I do parallel computation from data in R, with 2000 parallel jobs, I use the following code in each job to save the final results in RDS format:

timestamp <- format(Sys.time(), "%Y%m%d%H%M%S")
    timestamp <- paste0(timestamp, sample.int(1000, 1))
    filename <- paste0("differences_", timestamp, ".rds")
    saveRDS(differences, file = filename)

I realized that even though I added random four-digits to the time stamp, it might still be possible that the parallel jobs conflicting each other. A possible solution could be to check whether a file with the same name already existed, if so generate a new name:

while (file.exists(filename)) {
  timestamp <- format(Sys.time(), "%Y%m%d%H%M%S")
  timestamp <- paste0(timestamp, sample.int(1000, 1))
  filename <- paste0("differences_", timestamp, ".rds")
}

But I am not sure if this is entirely safe. Is there a way to ensure a unique file name for each result from the parallel jobs? I have to keep the files in the same path.

Solution

I'll offer this as a slightly-more-complex variant of @KonradRudolph's suggestion (pre-sequence filenames for each parallel task), which is far simpler and might be preferable in most situations.

This suggestion is geared towards shared-filesystems where filenames cannot be easily pre-determined. The problems with shared-filesystems start from the basis that using existing files for uniqueness is a guaranteed race-condition theoretically, somewhat reproducibly bad on a local filesystem, and with NFS and other shared filesystems the lag can produce significant problems. So we need to produce a filename "in real time" that has so-very-low likelihood of collision. (In my example, I write to a Luster filesystem, where file-creation-lag can be upwards of 5-10 seconds across nodes on the HPC.)

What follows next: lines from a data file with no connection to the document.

Zn 12.211 6.29 4.732
O 1.922 10.531 4.802
Zn 10.257 11.188 4.784
Ga 0.456 11.67 4.77
Ga 1.827 8.633 4.87
O 8.521 6.789 5.04
Ga 6.641 9.918 4.998
O 7.151 11.651 5.312
Ga 3.034 2.435 5.402
O 0.882 7.089 5.401
O 1.331 1.814 5.45
Zn 6.154 1.809 5.63
O 10.868 5.461 5.735
O 4.294 1.303 6.006
O 12.024 2.715 6.037
O 9.112 3.605 6.018
O 9.845 9.486 5.991
O 2.924 4.146 6.129
O 5.267 6.176 6.149
O 9.605 12.356 6.133
O 6.195 3.6 6.22
O 12.569 12.523 6.241
Zn 7.078 6.887 6.298
O 6.579 8.775 6.406
O 4.391 11.356 6.438
Zn 3.748 7.217 6.546
O 2.719 8.819 6.614
Ga 10.836 3.904 6.707
Ga 0.267 1.321 6.969
Ga 7.96 12.273 7.041
Zn 4.807 4.509 7.116
O 6.67 0.684 7.163
Ga 7.711 3.836 7.183
O 12.648 9.019 7.226
Ga 4.9 0.055 7.252
Zn 0.828 7.415 7.405
Ga 10.863 12.572 7.432
Ga 10.887 9.346 7.481
Ga 3.333 10.263 7.503
O 7.652 5.634 7.679
Ga 2.291 4.672 7.849
O 2.458 6.449 7.783
O 11.603 1.187 8.136
Ga 6.359 9.351 8.104
O 7.096 11.023 8.217
O 1.509 1.252 8.347
O 11.263 11.014 8.388
O 2.06 11.163 8.415
O 0.749 4.007 8.514
O 10.793 4.161 8.511
Zn 0.378 10.382 8.455
O 9.062 12.883 8.549
O 3.836 4.048 8.733
O 4.611 9.412 8.702
O 7.875 3.043 8.806
O 12.574 6.693 8.914
O 4.43 0.03 8.982
O 10.34 8.494 9.097
Ga 12.277 4.951 9.24
O 7.322 8.124 9.151
Ga 7.192 6.204 9.324
Zn 2.481 12.787 9.345
Ga 8.365 1.41 9.421
Zn 1.437 2.55 9.73
Zn 9.361 4.003 9.824
Ga 11.409 1.454 9.913
Ga 11.919 7.986 10.028
Ga 7.243 11.524 10.031
O 5.622 5.868 10.116
Ga 8.787 8.778 10.086
O 0.338 9.249 10.139
Zn 10.573 11.24 10.271
O 8.749 10.568 10.443
Zn 4.737 1.052 10.524
O 9.746 2.154 10.485
O 8.525 5.599 10.462
Ga 4.553 9.798 10.523
O 7.213 0.435 10.598
Ga 4.058 4.163 10.571
O 12.691 2.375 10.823
O 11.393 12.827 10.916
O 5.902 10.863 11.009
O 2.406 3.386 11.134
O 11.691 4.865 11.055
O 5.162 2.776 11.239
O 2.954 10.295 11.17
O 2.944 0.472 11.251
H 11.563 5.826 11.413
Ga 1.391 9.509 11.6
Ga 5.228 6.607 11.739
O 11.467 7.272 11.653
O 8.705 8.039 11.763
O 4.824 8.403 11.816
O 11.071 10.16 11.826
O 3.827 5.479 11.907
Ga 12.278 3.502 12.204
Ga 8.422 6.27 12.16
Ga 7.422 0.808 12.423
Zn 10.701 0.815 12.42
Zn 2.406 1.964 12.512
O 7.508 2.673 12.504
Zn 2.699 11.922 12.509
O 0.972 10.946 12.718
Zn 9.714 9.231 12.831
O 1.225 8.08 12.858
Ga 0 5.505 18.176
Ga 3.184 5.514 18.172
Ga 6.354 5.523 18.186
Ga 1.591 8.256 18.186
N 4.773 -2.756 20.117
N 7.956 -2.756 20.122
N 0 0 20.117
N 3.186 0.002 20.122
N 6.368 0 20.114
N 1.595 2.758 20.122
N 4.779 2.759 20.117
N 7.96 2.754 20.122
N 0 5.511 20.117
N 3.184 5.514 20.114
N 6.365 5.517 20.122
N 1.591 8.268 20.122
Ga 6.364 -3.674 20.77
Ga 1.593 -0.919 20.766
Ga 4.778 -0.919 20.768
Ga 7.959 -0.918 20.768
Ga 0 1.839 20.766
Ga 3.187 1.84 20.77
Ga 6.367 1.837 20.768
Ga 1.593 4.597 20.768
Ga 4.774 4.595 20.768
Ga 7.959 4.595 20.766
Ga 0 7.348 20.77
Ga 3.185 7.351 20.768
N 6.367 -3.676 22.711
N 1.592 -0.919 22.708
N 4.777 -0.919 22.71
N 7.959 -0.918 22.71
N 0 1.838 22.708
N 3.185 1.839 22.711
N 6.367 1.838 22.71
N 1.592 4.596 22.71
N 4.775 4.595 22.71
N 7.959 4.595 22.708
N 0 7.351 22.711
N 3.184 7.352 22.71
Ga 4.775 -2.757 23.356
Ga 7.96 -2.757 23.355
Ga 0 0 23.354
Ga 3.184 0 23.355
Ga 6.368 0 23.356
Ga 1.592 2.757 23.355
Ga 4.776 2.757 23.356
Ga 7.959 2.757 23.355
Ga 0 5.514 23.356
Ga 3.184 5.514 23.356
Ga 6.368 5.514 23.355
Ga 1.592 8.271 23.355
N 4.776 -2.757 25.3
N 7.96 -2.757 25.299
N 0 0 25.298
N 3.184 0 25.299
N 6.368 0 25.3
N 1.592 2.757 25.299
N 4.776 2.757 25.3
N 7.96 2.757 25.299
N 0 5.514 25.3
N 3.184 5.514 25.3
N 6.368 5.514 25.299
N 1.592 8.272 25.299
Ga 6.368 -3.676 25.941
Ga 1.592 -0.919 25.941
Ga 4.776 -0.919 25.942
Ga 7.96 -0.919 25.942
Ga 0 1.838 25.941
Ga 3.184 1.838 25.941
Ga 6.368 1.838 25.942
Ga 1.592 4.595 25.942
Ga 4.776 4.595 25.942
Ga 7.96 4.595 25.941
Ga 0 7.353 25.941
Ga 3.184 7.353 25.942
N 6.368 -3.676 27.888
N 1.592 -0.919 27.888
N 4.776 -0.919 27.889
N 7.96 -0.919 27.889
N 0 1.838 27.888
N 3.184 1.838 27.889
N 6.368 1.838 27.889
N 1.592 4.595 27.889
N 4.776 4.595 27.889
N 7.96 4.595 27.888
N 0 7.353 27.889
N 3.184 7.353 27.889
Relaxed structures: I41/a ZrGeO4(001) on P21/m HfS3(001)

3 cells of ZrGeO4(001) on 4 of HfS3(001), with [110] along [010]; the film is strained by +4.3% and −1.3% in the plane and −1.1% along its normal. The learned potential PET-MAD placed the film on the substrate, for up to three pairs of terminations. DFT then relaxed up to 6 Å on each side of the interface, with the rest of the substrate held and the rest of the film rigid, and the same atoms of each slab alone.

The interface (21 Ge, 24 Hf, 84 O, 72 S and 21 Zr atoms), relaxed in r2SCAN+rVV10:
222
Lattice="-7.1818 0 0 -3.5909 -10.1914 0 0 0 57.6" pbc="T T F"
S -9.88 -8.275 7.034
S -6.289 -8.275 7.034
S -6.282 -5.255 7.024
S -2.692 -5.255 7.024
S -6.289 -3.179 7.034
S -2.698 -3.179 7.034
S -6.282 -0.159 7.024
S -2.692 -0.159 7.024
Hf -8.081 -9.314 8.583
Hf -4.49 -9.314 8.583
Hf -8.081 -4.219 8.583
Hf -4.49 -4.219 8.583
S -8.081 -6.766 9.484
S -4.49 -6.766 9.484
S -4.49 -1.671 9.484
S -0.899 -1.671 9.484
S -9.876 -9.317 10.431
S -6.285 -9.317 10.431
S -6.285 -4.221 10.431
S -2.694 -4.221 10.431
Hf -6.284 -6.768 11.329
Hf -2.693 -6.768 11.329
Hf -6.284 -1.672 11.329
Hf -2.693 -1.672 11.329
S -8.079 -7.812 12.874
S -4.489 -7.812 12.874
S -8.079 -5.739 12.889
S -4.489 -5.739 12.889
S -8.079 -2.716 12.874
S -4.489 -2.716 12.874
S -4.489 -0.643 12.889
S -0.898 -0.643 12.889
S -9.875 -9.167 15.932
S -6.284 -9.167 15.932
S -6.284 -7.094 15.947
S -2.693 -7.094 15.947
S -6.284 -4.071 15.932
S -2.693 -4.071 15.932
S -6.284 -1.998 15.947
S -2.693 -1.998 15.947
Hf -8.079 -8.138 17.492
Hf -4.489 -8.138 17.492
Hf -8.079 -3.042 17.492
Hf -4.489 -3.042 17.492
S -8.079 -5.589 18.394
S -4.489 -5.589 18.394
S -4.489 -0.493 18.394
S -0.898 -0.493 18.394
S -9.875 -8.138 19.346
S -6.284 -8.138 19.346
S -6.284 -3.043 19.346
S -2.693 -3.043 19.346
Hf -6.284 -5.589 20.247
Hf -2.693 -5.589 20.247
Hf -6.284 -0.494 20.247
Hf -2.693 -0.494 20.247
S -8.079 -9.656 21.808
S -4.489 -9.656 21.808
S -8.08 -6.633 21.793
S -4.489 -6.633 21.793
S -8.079 -4.561 21.808
S -4.489 -4.561 21.808
S -4.489 -1.538 21.793
S -0.898 -1.538 21.793
S -9.875 -7.988 24.85
S -6.284 -7.988 24.85
S -6.284 -5.915 24.866
S -2.693 -5.915 24.866
S -6.284 -2.892 24.85
S -2.693 -2.892 24.85
S -6.284 -0.819 24.866
S -2.693 -0.819 24.866
Hf -8.079 -6.959 26.411
Hf -4.489 -6.959 26.411
Hf -4.489 -1.863 26.411
Hf -0.898 -1.863 26.411
S -8.077 -9.497 27.31
S -4.492 -9.501 27.312
S -8.082 -4.42 27.311
S -4.486 -4.416 27.312
S -6.284 -1.864 28.249
S -6.285 -6.958 28.28
S -2.692 -6.96 28.28
S -2.693 -1.864 28.252
Hf -9.876 -9.507 29.164
Hf -6.284 -9.496 29.171
Hf -6.284 -4.41 29.164
Hf -2.694 -4.421 29.171
S -8.083 -3.331 30.629
S -4.486 -0.396 30.628
S -4.487 -3.336 30.662
S -0.901 -0.391 30.659
S -8.097 -8.522 30.805
S -4.475 -8.51 30.788
S -8.062 -5.397 30.805
S -4.502 -5.409 30.787
O -6.157 -7.081 33.229
O -2.826 -6.846 33.229
O -2.565 -3.68 33.24
O -6.419 -3.453 33.232
O -6.155 -0.284 33.231
O -2.828 -0.056 33.24
Ge -6.287 -8.66 34.008
Ge -2.696 -5.268 34.008
Ge -6.287 -1.868 34.007
Zr -9.876 -8.656 34.17
Zr -6.289 -5.272 34.17
Zr -2.696 -1.868 34.188
O -4.705 -8.895 34.87
O -7.868 -8.43 34.873
O -8.297 -5.497 34.874
O -4.278 -5.032 34.869
O -4.708 -2.101 34.869
O -0.685 -1.635 34.869
O -9.682 -10.038 35.895
O -2.893 -7.285 35.895
O -6.091 -6.643 35.895
O -6.484 -3.889 35.896
O -2.5 -3.243 35.901
O -2.893 -0.493 35.902
Ge -4.492 -6.964 36.633
Ge -8.081 -3.568 36.637
Ge -4.494 -0.168 36.637
Zr -8.083 -6.964 36.709
Zr -4.494 -3.569 36.709
Zr -0.898 -0.167 36.709
O -7.722 -8.877 37.546
O -4.853 -8.446 37.544
O -4.131 -5.481 37.544
O -8.444 -5.05 37.546
O -7.721 -2.083 37.544
O -4.854 -1.653 37.544
O -10.237 -10.138 38.453
O -9.52 -7.187 38.455
O -6.646 -6.74 38.453
O -5.929 -3.79 38.455
O -3.055 -3.343 38.453
O -2.339 -0.393 38.455
Zr -6.287 -8.662 39.305
Zr -2.696 -5.265 39.305
Zr -6.287 -1.868 39.305
Ge -9.879 -8.663 39.378
Ge -6.288 -5.265 39.378
Ge -2.697 -1.868 39.378
O -8.314 -8.991 40.181
O -4.263 -8.341 40.182
O -4.723 -5.594 40.181
O -7.854 -4.944 40.182
O -1.132 -2.197 40.181
O -4.263 -1.547 40.182
O -6.059 -10.041 41.061
O -6.518 -7.292 41.062
O -2.469 -6.644 41.061
O -2.927 -3.895 41.062
O -6.059 -3.247 41.061
O -6.518 -0.498 41.062
Ge -8.083 -6.965 41.865
Zr -4.492 -6.964 41.938
Zr -8.083 -3.567 41.938
Ge -4.493 -3.568 41.865
Zr -4.492 -0.17 41.938
Ge -0.902 -0.171 41.865
O -4.135 -8.887 42.789
O -8.441 -8.44 42.789
O -7.725 -5.49 42.789
O -4.85 -5.042 42.789
O -4.135 -2.093 42.789
O -1.259 -1.645 42.789
O -6.646 -10.138 43.671
O -5.929 -7.187 43.673
O -3.055 -6.74 43.671
O -2.339 -3.79 43.673
O -6.646 -3.343 43.671
O -5.929 -0.393 43.673
Zr -9.878 -8.662 44.523
Zr -6.287 -5.265 44.523
Zr -2.696 -1.868 44.523
Ge -6.288 -8.663 44.595
Ge -2.697 -5.265 44.595
Ge -6.288 -1.868 44.595
O -4.723 -8.991 45.399
O -7.854 -8.341 45.4
O -8.314 -5.594 45.399
O -4.263 -4.944 45.4
O -4.723 -2.197 45.399
O -0.672 -1.547 45.4
O -9.669 -10.038 46.297
O -2.912 -7.295 46.299
O -6.078 -6.641 46.297
O -6.503 -3.897 46.299
O -2.487 -3.244 46.297
O -2.912 -0.5 46.299
Ge -4.495 -6.968 47.075
Ge -8.086 -3.571 47.075
Ge -4.495 -0.174 47.075
Zr -8.085 -6.968 47.163
Zr -4.494 -3.57 47.163
Zr -0.903 -0.173 47.163
O -7.718 -8.876 47.962
O -4.868 -8.457 47.959
O -4.127 -5.478 47.962
O -8.459 -5.06 47.959
O -7.718 -2.081 47.962
O -4.868 -1.663 47.959
O -10.182 -10.157 48.971
O -9.586 -7.177 48.972
O -6.591 -6.76 48.971
O -5.996 -3.78 48.972
O -3 -3.362 48.971
O -2.405 -0.382 48.972
Zr -6.293 -8.668 49.68
Zr -2.702 -5.271 49.68
Zr -6.293 -1.873 49.68
Ge -9.883 -8.667 49.932
Ge -6.292 -5.27 49.932
Ge -2.701 -1.872 49.932
O -8.225 -8.81 50.602
O -4.362 -8.526 50.598
O -4.634 -5.413 50.602
O -7.953 -5.129 50.598
O -1.043 -2.016 50.602
O -4.362 -1.732 50.598

The strained slab of I41/a ZrGeO4(001) alone (21 Ge, 84 O and 21 Zr atoms), relaxed in r2SCAN+rVV10:
126
Lattice="-7.1818 0 0 -3.5909 -10.1914 0 0 0 30.72" pbc="T T F"
O -6.16 -7.073 6.67
O -2.827 -6.854 6.67
O -2.57 -3.676 6.67
O -6.418 -3.456 6.67
O -6.16 -0.279 6.67
O -2.827 -0.059 6.67
Ge -6.289 -8.662 7.439
Ge -2.699 -5.265 7.439
Ge -6.289 -1.868 7.439
Zr -9.88 -8.662 7.627
Zr -6.289 -5.265 7.627
Zr -2.698 -1.868 7.627
O -4.712 -8.892 8.315
O -7.867 -8.432 8.315
O -8.303 -5.495 8.314
O -4.276 -5.035 8.315
O -4.712 -2.098 8.314
O -0.685 -1.638 8.315
O -9.684 -10.036 9.348
O -2.894 -7.287 9.348
O -6.094 -6.639 9.348
O -6.485 -3.89 9.348
O -2.503 -3.241 9.348
O -2.894 -0.493 9.348
Ge -4.494 -6.962 10.084
Ge -8.085 -3.565 10.084
Ge -4.494 -0.168 10.084
Zr -8.085 -6.962 10.156
Zr -4.494 -3.565 10.156
Zr -0.903 -0.168 10.156
O -7.724 -8.876 10.994
O -4.855 -8.446 10.994
O -4.134 -5.479 10.994
O -8.445 -5.048 10.994
O -7.724 -2.081 10.994
O -4.854 -1.651 10.994
O -10.239 -10.136 11.902
O -9.523 -7.185 11.904
O -6.648 -6.739 11.902
O -5.932 -3.788 11.904
O -3.057 -3.342 11.902
O -2.341 -0.391 11.904
Ge -9.881 -8.661 12.826
Zr -6.289 -8.66 12.754
Ge -6.29 -5.264 12.826
Zr -2.698 -5.263 12.754
Zr -6.289 -1.866 12.754
Ge -2.699 -1.866 12.826
O -8.316 -8.989 13.63
O -4.265 -8.34 13.631
O -4.725 -5.592 13.63
O -7.856 -4.942 13.631
O -1.134 -2.195 13.63
O -4.265 -1.545 13.631
O -6.062 -10.039 14.51
O -6.52 -7.29 14.511
O -2.471 -6.642 14.51
O -2.929 -3.893 14.511
O -6.062 -3.245 14.51
O -6.52 -0.496 14.511
Ge -8.085 -6.963 15.314
Ge -4.495 -3.566 15.314
Ge -0.904 -0.169 15.314
Zr -4.494 -6.963 15.386
Zr -8.085 -3.566 15.386
Zr -4.494 -0.168 15.386
O -4.137 -8.886 16.238
O -8.443 -8.438 16.238
O -7.728 -5.489 16.238
O -4.852 -5.041 16.238
O -4.137 -2.091 16.238
O -1.262 -1.643 16.238
O -6.648 -10.136 17.12
O -5.932 -7.185 17.122
O -3.057 -6.739 17.12
O -2.341 -3.788 17.122
O -6.648 -3.342 17.12
O -5.932 -0.391 17.122
Zr -9.88 -8.66 17.972
Ge -6.29 -8.661 18.044
Zr -6.289 -5.263 17.972
Ge -2.699 -5.264 18.044
Ge -6.29 -1.866 18.044
Zr -2.698 -1.866 17.972
O -4.725 -8.989 18.848
O -7.856 -8.34 18.849
O -8.316 -5.592 18.848
O -4.265 -4.942 18.849
O -4.725 -2.195 18.848
O -0.674 -1.545 18.849
O -9.671 -10.036 19.746
O -2.914 -7.293 19.747
O -6.08 -6.639 19.746
O -6.505 -3.896 19.747
O -2.489 -3.242 19.746
O -2.914 -0.499 19.747
Ge -4.497 -6.966 20.524
Ge -8.088 -3.569 20.524
Ge -4.497 -0.172 20.524
Zr -8.087 -6.966 20.612
Zr -4.496 -3.569 20.612
Zr -0.905 -0.172 20.612
O -7.72 -8.874 21.411
O -4.87 -8.455 21.408
O -4.129 -5.477 21.411
O -8.461 -5.058 21.408
O -7.72 -2.08 21.411
O -4.871 -1.661 21.408
O -10.184 -10.155 22.42
O -9.589 -7.175 22.421
O -6.593 -6.758 22.42
O -5.998 -3.778 22.421
O -3.002 -3.361 22.42
O -2.407 -0.381 22.421
Zr -6.296 -8.666 23.129
Zr -2.705 -5.269 23.129
Zr -6.295 -1.872 23.129
Ge -9.885 -8.665 23.381
Ge -6.294 -5.268 23.381
Ge -2.704 -1.871 23.381
O -4.364 -8.524 24.047
O -7.955 -5.127 24.047
O -4.364 -1.73 24.047
O -8.227 -8.808 24.051
O -4.637 -5.411 24.051
O -1.046 -2.014 24.051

Here's a function that will produce such a filename:

#' Create a "guaranteed-unique" filename
#'
#' @param path character, the directory in which the new file will be
#'   created
#' @param fileext optional character, appended to the new filename
#' @param create logical, whether to "touch" the file
#' @return character, the filename, optionally created
#' @export
unique_filename <- local({
  .host <- gsub("[/:]", "_", Sys.info()["nodename"])
  .count <- 0L

  function(path = character(0), fileext = "", create = FALSE) {
    now <- as.numeric(Sys.time())
    # if we put this up with `.host`, I suspect the `future` is
    # transferring the old PID to new processes
    .pid <- Sys.getpid()
    # we look within all subdirs to make sure we won't have a "future"
    # collision (though highly unlikely) and then discard the
    # subdirectory component
    filename <- sprintf(
      "%0.06f.P%i.Q%i.%s%s",
      now, .pid, .count, .host, fileext)
    .count <<- .count + 1L
    out <- if (length(path) && nzchar(path)) file.path(path, filename) else filename
    if (create) fs::file_touch(out)
    out
  }
})

It is based heavily on the file naming convention used in Maildir mail storage, where NFS-based file conflicts had to be avoided as inexpensively as possible. I do not use all of the suggested components, so this implementation is weakened slightly. In my use with thousands of concurrent writes, I have seen no collisions.

It uses:

epoch microseconds
hostname
process ID (pid)
an internal counter for each process

One side-effect of the filename starting with a "time" component is that the files naturally sort chronologically, if that's appealing. The use of random filenames (uuid or otherwise) does not do this as easily.